America’s Cup: The irresistible chemistry of a comeback

Fleet and spectator boats follow Oracle Team USA as it celebrates its victory over Emirates Team New Zealand in the 34th America’s Cup
Ripostes are like a piece of brilliant art – as impossible to capture in a string of words as it is to take your eyes off the canvas. Sport is an extension of life in more ways than one. At its purest, it can make the hair stand on end even as a rapturous chill courses through the spine. If miracles alone were enough to be anointed saintly, sport would have to be extolled by the Pope at insanely regular intervals.
The experience of a nearly vanquished competitor somehow resuscitating the body and soul to mount a stirring counter attack is one of the many irresistible elixirs dripping from an overflowing pot of sport. The implausible effort of the Oracle team in the America’s Cup this week has turned the spotlight once again on this rarefied form of art in sport.
If you haven’t already read, heard or felt the gravity of their effort – here is the gist of the story. A group of sailors, docked two points even before they could get warmed up in their fancy boat, fell behind 1-8 in a best of seventeen race regatta in San Francisco. With the biggest prize in Yachting at stake, the 11 men from Oracle Team USA fought back one race at a time to write an improbable story.
As we watched them claw their way back from the brink of defeat, it was a mind numbing journey that left us sinfully satiated. After racing their catamaran to the brink of victory, the Emirates Team New Zealand blokes somehow conspired against themselves to succumb at the altar of a determined exhibition of tenacity from their indomitable opponents.
The “Auld Mug” was literally hanging on the challenger’s sail. The New Zealanders needed just one race victory to snatch the most coveted trophy from the defenders. Like cornered cats, the Oracle team screwed their eyes and discovered the power of the moment, focusing one mile at a time to conjure a magical run of performances that saw them take race after race.
Just as a spectacle, it is difficult to argue with the riveting power of a competitor excavating out of a dump hole just at the moment when the sand is about to be shovelled to complete the burial. There have been several instances over the years where the pathos of a stirring effort transcends sport and turns into a celebration of the human spirit.
As difficult as it is decode the wiring of a seemingly impossible turnaround, there could be various shades to the effort based on context, intensity of desire, cultural undercurrents and a myriad other inexplicable factors that can ignite a rousing revival from a state of near death.

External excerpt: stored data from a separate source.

| crystal | symmetry | system | functional | remark | result |
|---|---|---|---|---|---|
| tetragonal OsCoSn₄ | I422 | - | hybrid DFT (HSE06) | - | calculated band gap 0.00 eV |
| hexagonal EuPt₅ | P6/mmm | - | v2-sregTM | - | net magnetization 1.09 Bohr magnetons per atom |
| cubic ZnSnBi₂ | Fm3̄m | - | HLE17 | - | N(E) within ~0.2 eV of EF 0.607 states/eV per atom; mean magnitude of the group velocity on the Fermi surface 8.241 10⁵ m/s |
| tetragonal BaCeFe₂O₆ | P4/mmm | - | DFT (r2SCAN) | doubtful | largest atomic spin magnetic moment 3.399 μ_B |
| VFeIr2 | Pmmm | - | DFT (PBEsol) | - | lowest ω_opt(Γ) (< 0 if imaginary) 102.2 cm-1 |
| orthorhombic HfRhP | Pnma | - | SevenNet-0 (machine-learned potential) | - | cell volume per atom 15.3 A^3/atom |
| EuHg | R-3m | - | DFT (PBEsol) | - | bulk modulus B0 31 GPa |
| tetragonal Ti₈NiHg₃ | P4/mmm | - | PET-OMat-S (machine-learned potential) | without LO-TO splitting | maximum zone-center phonon frequency (no LO-TO splitting) 288 cm-1 |
| perovskite TlMnF₃ | - | - | mBJ | doubtful | directionally averaged hole effective mass (harmonic mean) 5.103 m_e |
| monoclinic ScBi₂SeS₃Cl | Cm | under biaxial strain of +1.5% in the (001) plane | AM05 | - | calculated band gap 1.66 eV |
| rhombohedral CaAl₂Bi₂ | R3̄m | - | DFT (r2SCAN) | - | cell volume per atom 30.4 A^3/atom |
| LaCrRh6 | P4/mmm | - | hybrid DFT (HSE06) | - | cell volume per atom 15.0 A^3/atom |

The lucky masses that witnessed the 3-2 triumph of West Germany over the “mighty Magyars” from Hungary in the 1954 world cup were not just witnessing a football final, but the liberation of a nation from the burden of its gory past. Having received an 8-3 drubbing against Hungary in the group stages, barely anyone gave the Germans a chance against Ferenc Puskas and his men. But then those determined men narrated the tale that has come to be known as ‘the miracle of Berne.’
World War II and Adolf Hitler were a still a raw memory and this was in the heart of Europe. When the Hungarians raced away to a 2-0 lead inside eight minutes of the final, there was neither empathy nor hope for the maligned Germans. Inspired by their duty to the nation, Helmut Rahn and Max Morlock lifted the underdogs to score the three goals needed to unfetter the Germans from a collective sense of remorse.